Decide whether each of these statements agrees with the excerpt about soldiers at a motel breakfast. For each one, answer yes or no and quote the words of the excerpt that decide it.
1. The motel was on the western side of the town.
2. The soldiers were traveling to weekend training.
3. The sergeant sitting with the lieutenant was young.

EXCERPT TO READ:
--- START ---
But enough preaching.  Here’s a little story about the military which I think hints at the real nature of soldiers everywhere.

Years ago, when Fort Benjamin Harrison was still a functioning military post, I happened to be passing through Indianapolis and stayed at a motel on the Eastern outskirts of the town.  It was one of those places that offered a free “continental” breakfast: cheap, sugary puffers the like of which the continent has never seen.  But there was a small group of National Guard soldiers staying there, on their way to weekend training, and soldiers never pass up free food.  They filled the breakfast area while I was swilling down bad coffee the next morning.

At one point, a young woman stood up and introduced herself as Sergeant Johnson, their guide to Fort Harrison, since apparently most of them had never been there.  In a typical crisp military vernacular, she proceeded to delineate a long and complex series of instructions on how to get there, complete with road intersections, traffic lights, and, in one case, UTM coordinates.  As she finished and sat down, a young lieutenant near me turned to his companion, an old, grizzled sergeant.
--- END ---
RECORDED INFORMATION:
--- START ---
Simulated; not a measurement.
{"formula": "Mg2Cd2TeSe3", "space_group": "C2", "property": "electric field gradients and quadrupole couplings", "method": {"name": "r²SCAN+rVV10", "program": "dft", "known_error": "In our tests on 74 crystals, 83 quadrupole couplings of various elements lay typically 10% from the measured ones, and within 25% four times in five, though small ones can be far off."}, "notes": ["The gradients are for atoms at rest. Vzz is the tensor's principal value of largest size. A coupling is the size of eQVzz/h, for the isotope's tabulated quadrupole moment Q (Stone, IAEA, INDC(NDS)-0833, 2021). A site's number counts its element's sites in the structure's order.", "Spin–orbit coupling is left out, which can move the gradients at and beside Te. In our tests it moved some heavy elements' by next to nothing, and Bi's in Bi₂Se₃ by over half.", "The remaining notes are on the crystal's structure and ground state.", "The gap in r²SCAN+rVV10 is typically 20 to 30% too narrow, by our tests.", "With spin–orbit coupling a gap in r²SCAN+rVV10 is usually too narrow, so it needn't be nearer the real one than the gap without."], "caution": "Some of these results are doubtful; see the notes after them.", "structure": {"cell": {"a": 13.67, "b": 6.129, "c": 6.128, "beta": 116.44}, "sites": [["Mg", "4c", 0.1318, 0, 0.3969], ["Cd", "4c", 0.1282, 0.4754, 0.8689], ["Te", "2a", 0, 0.7491, 0], ["Se", "2b", 0, 0.2246, 0.5], ["Se", "4c", 0.25, 0.2362, 0.2597]], "relaxed_in": "r²SCAN+rVV10", "starting_structure": "a calculated one from the Open Quantum Materials Database"}, "values": {"sites": {"Mg": {"Vzz_1e21_V_per_m2": 0.46, "asymmetry": 0.2, "Vzz_axis": "towards a neighbouring Te", "isotope": "25Mg", "quadrupole_coupling_size_MHz": 2.2, "highest_NQR_line_MHz": 0.656}, "Cd": {"Vzz_1e21_V_per_m2": -0.72, "asymmetry": 0.9}, "Te": {"Vzz_1e21_V_per_m2": -11.0, "asymmetry": 0.86}, "Se1": {"Vzz_1e21_V_per_m2": 8.51, "asymmetry": 0.64}, "Se2": {"Vzz_1e21_V_per_m2": -7.68, "asymmetry": 0.58}}}, "ground_state": {"method": "r²SCAN+rVV10", "program": "dft", "energy_above_hull_meV_per_atom": 49, "magnetic_order": "none"}, "notes_on_the_results": {"notes": ["Where the asymmetry is near 1, Vzz's sign and axis say little."]}, "run_times": {"this_property": ["r²SCAN+rVV10 single point with electric field gradients (8 atoms, 200 k-points): 33 s on 4 vCPUs (AMD EPYC)."]}}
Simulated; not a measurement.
{"formula": "Ca4Ag2Zn", "space_group": "R-3m", "property": "plasma frequency and Fermi velocity", "method": {"name": "r²SCAN", "program": "The DFT code and BoltzTraP2 26.3.1", "known_error": "In our tests on 28 metals, its plasma frequencies missed the measured ones by 13% in the median and were mostly too high, most of all in the magnets Fe and FeSn, at 1.7 and 2.6 times the measured."}, "notes": ["BoltzTraP2 interpolated the bands from 826 irreducible k-points. The sums over the Fermi surface are at 300 K, without spin–orbit coupling. The plasma frequency is Drude's, unscreened. All electrons are taken to have one mean free path λ, which isn't calculated. Correlations that make electrons heavier are left out."], "values": {"plasma_frequency_eV": 3.48, "rms_fermi_velocity_1e5_m_per_s": 3.68, "resistivity_times_mean_free_path_1e-16_ohm_m2": 17.6, "lowest_plasma_frequency_eV": 3.44, "highest_plasma_frequency_eV": 3.56, "resistivity_times_mean_free_path_along_best_axis_1e-16_ohm_m2": 17.4, "resistivity_times_mean_free_path_along_worst_axis_1e-16_ohm_m2": 17.7}, "structure": {"cell": {"a": 5.213, "c": 25.081}, "sites": [["Ca", "6c", 0, 0, 0.1248], ["Ca", "6c", 0, 0, 0.3753], ["Ag", "6c", 0, 0, 0.2521], ["Zn", "3a", 0, 0, 0]], "relaxed_in": "r²SCAN", "starting_structure": "a calculated one from the Alexandria database"}, "ground_state": {"method": "r²SCAN", "program": "dft", "energy_above_hull_meV_per_atom": 69, "magnetic_order": "none"}, "notes_on_the_results": {"notes": ["The plasma frequency is 3.44 eV in the ab plane and 3.56 along c, with a root mean square of 3.48. On their own k-mesh, these sums have 0.96 states per eV and atom at the Fermi level.", "The resistivity times λ is 17.7 × 10⁻¹⁶ Ω m² in the ab plane and 17.4 along c, with a harmonic mean of 17.6."]}, "run_times": {"this_property": ["r²SCAN single point with band energies, 2 runs (7 atoms, 256 k-points): 19 s (bands at 48 k-points) and 21 s (bands at 132 k-points) on 4 vCPUs.", "r²SCAN single point with band energies, 5 runs (7 atoms, 256 k-points): from 10 s to 17 s (both of those: bands at 320 k-points) on 16 vCPUs, summing to 63 s.", "BoltzTraP2, band interpolation and Boltzmann transport, 4 runs (7 atoms, 5 bands): from 4 s (48 irreducible k-points) to 6 s (826 irreducible k-points) on 4 vCPUs (AMD EPYC), summing to 19 s.", "Together these used 21 vCPU-minutes."]}}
--- END ---
WRITTEN ANSWER:
1. No: "stayed at a motel on the Eastern outskirts of the town"
2. Yes: "on their way to weekend training"
3. No: "an old, grizzled sergeant"